Every request consumes its class's cost from your quota bucket. A token with 1000 req/min can make 1000 metadata calls, or 50 semantic searches, or a mix.

Identifying limits in responses#

Every response includes the current state:

http
X-RateLimit-Limit: 1000
X-RateLimit-Remaining: 947
X-RateLimit-Reset: 1713888060

X-RateLimit-Limit — quota per minute for this token.
X-RateLimit-Remaining — budget left this window.
X-RateLimit-Reset — Unix timestamp when the window resets.

On 429, additionally:

http

1	`Retry-After: 22`

Seconds until retry is safe.

429 response shape#

json
{
  "status": "error",
  "error": {
    "code": "RATE_LIMITED",
    "message": "Per-token rate limit exceeded",
    "retry_after": 22,
    "details": {
      "dimension": "token",
      "limit": 1000,
      "window_seconds": 60
    }
  },
  "meta": {"request_id": "req_xyz"}
}

details.dimension identifies which layer you hit: token, user, or tenant.

Client-side handling#

A well-behaved client:

Watches X-RateLimit-Remaining. Below 10%, slow down proactively.
On 429, sleeps for retry_after seconds with jitter (±20%) and retries.
Tracks retry counts; after 3 failed retries, fails the operation and surfaces the error.
Never busy-loops.

python
import time, random

def request_with_retry(client, method, path, **kw):
    for attempt in range(4):
        r = client.request(method, path, **kw)
        if r.status_code == 429:
            delay = int(r.headers.get("Retry-After", 2))
            time.sleep(delay * (0.8 + 0.4 * random.random()))
            continue
        return r
    r.raise_for_status()

typescript
async function withRetry(req: () => Promise<Response>): Promise<Response> {
  for (let i = 0; i < 4; i++) {
    const r = await req();
    if (r.status !== 429) return r;
    const delay = Number(r.headers.get("Retry-After") ?? 2);
    const jitter = 0.8 + 0.4 * Math.random();
    await new Promise((res) => setTimeout(res, delay * 1000 * jitter));
  }
  throw new Error("rate limit retries exhausted");
}

Upload limits#

The upload session protocol counts as "upload/download" (cost 5) per chunk PUT. A 10 GB upload split into 4 MB chunks is 2500 requests — at cost 5 each, that's 12500 units, well over a single minute's budget.

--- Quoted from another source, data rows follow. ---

Calculated properties

According to BEEF-vdW, hexagonal ZrTaAlC (P63mc) has a formation energy of -0.64 eV atom⁻¹.

According to PET-MAD-S 1.6+D3(BJ) (machine-learned potential), trigonal ZnI2 (P-3m1) (on the lattice of ZnAt2) has a lowest optical phonon frequency at Γ (imaginary shown as negative) of 53.25 cm⁻¹.

According to GGA-PBEsol, monoclinic K3Mg2BiO6 (C2/m) has a lowest optical phonon frequency at Γ (imaginary shown as negative) of 111.1 cm⁻¹.

According to r2SCAN+D3(BJ), 2H-WSe2 (at 0.5 GPa) has a length of lattice vector a of 3.294 Å, a cell length c of 12.97 Å, a crystal density of 9.313 g/cm^3, a mean nearest-neighbor separation of 2.528 Å, a minimum first-shell coordination distance d_min of Se of 2.528 Å and a maximum distance from Se to its first-shell neighbors of 2.528 Å. Experimentally, WSe2 (P63/mmc) at ambient pressure has a = 3.28 Å. Experimentally, WSe2 (hexagonal, P63/mmc) at ambient pressure has a density of 9.2 g/cm³ (298 K).

According to SevenNet-l3i5 (machine-learned potential), monoclinic Rb4PdPtSe4 (C2/m) has a transverse elastic wave velocity in the polycrystal of 1.450 km/s and a Debye temperature Θ_D from the average sound velocity of 154.3 K.

At the PBE0 level, Na2Ba2BiSb (P-4m2) shows a calculated minimum direct energy gap of 2.107 eV, a G_H of 9.66 GPa, an isotropic Young's modulus in the Voigt–Reuss–Hill (VRH) scheme of 25.33 GPa, an elastic stiffness coefficient c11 of 34.51 GPa, an elastic stiffness coefficient c12 of 18.98 GPa and an elastic stiffness coefficient c13 of 13.40 GPa.

According to MACE-MPA-0 (machine-learned potential), tetragonal TaAu3 (P4/nmm) (remark: without LO-TO splitting) has an ω_max(Γ) of 118 cm⁻¹.

According to GGA-PBEsol, monoclinic Rb6Cl2IBr3 (C2) has a bulk modulus K of 14 GPa.

According to HSE, cubic ScAuGe (F-43m) has a calculated minimum direct energy gap of 1.266 eV.

At the r²SCAN level, SnGe3Si6 (R3m) (+2.4% biaxial strain in the (0001) plane) shows a length of lattice vector a of 4.069 Å, a cell length c of 48.34 Å, a crystal density of 3.629 g/cm^3, a mean nearest-neighbor separation of 2.407 Å, a minimum first-shell coordination distance d_min of Si of 2.349 Å and a maximum distance from Si to its first-shell neighbors of 2.537 Å.

At the HSE level, hexagonal Ti3Ir2NiAl3 (P-62m) shows a calculated bandgap of 0.00 eV.

According to GGA-PBEsol, Rb3LuBrCl5 (P1) has an ε_s of 6.8.

According to GGA-PBEsol, tetragonal SrCa2LaNi (P4/mmm) (-1.5% biaxial strain in the (100) plane) has a lowest optical phonon frequency at Γ (imaginary shown as negative) of 53.70 cm⁻¹.

At the BEEF-vdW level, Ta2AlC MAX phase shows a mean atomic volume of 14.4 Å^3/atom.

According to r2SCAN+D3(BJ), CdMg2S2O (Cm) (remark: doubtful) has an average high-frequency dielectric constant of 4.368 and a direction-averaged n(0) of 2.090.

At the SevenNet-l3i5 (machine-learned potential) level, orthorhombic CdInNO (Pmc21) shows a formation energy of -0.46 eV atom⁻¹.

For batch uploads, either:

Stagger chunks so peak request rate stays under your limit; or
Request a raised limit for the upload window from your admin.

Bandwidth is not rate-limited per se, only the request count.

WebSocket limits#

WebSocket connections don't consume request budget — the handshake is one request, and subsequent frames are free. However:

Connection count is limited per-token (default 10) and per-tenant (default 10000). Hitting a limit returns WS close code 4429.
Message rate is limited loosely (1000 msg/min per connection) to prevent abuse. Excess is dropped, not queued.

Connectors and background work#

Connector syncs do not count against interactive user limits. They have their own, higher, per-connector budget.

Background jobs (vectorization indexing, quota recalculation) are server-internal and not subject to request limits.

Tenant admin controls#

Tenant admins can view and tune limits via the admin API:

bash
curl -H "Authorization: Bearer $SCAIDRIVE_TOKEN" \
     $SCAIDRIVE_URL/api/v1/admin/tenant/rate-limits

curl -X PATCH $SCAIDRIVE_URL/api/v1/admin/tenant/rate-limits \
  -H "Authorization: Bearer $SCAIDRIVE_TOKEN" \
  -H "Content-Type: application/json" \
  -d '{"per_user_per_minute": 10000}'

Raising limits counts against the partner-level ceiling. Your partner admin sets the max; your tenant admin sets the configured value below that.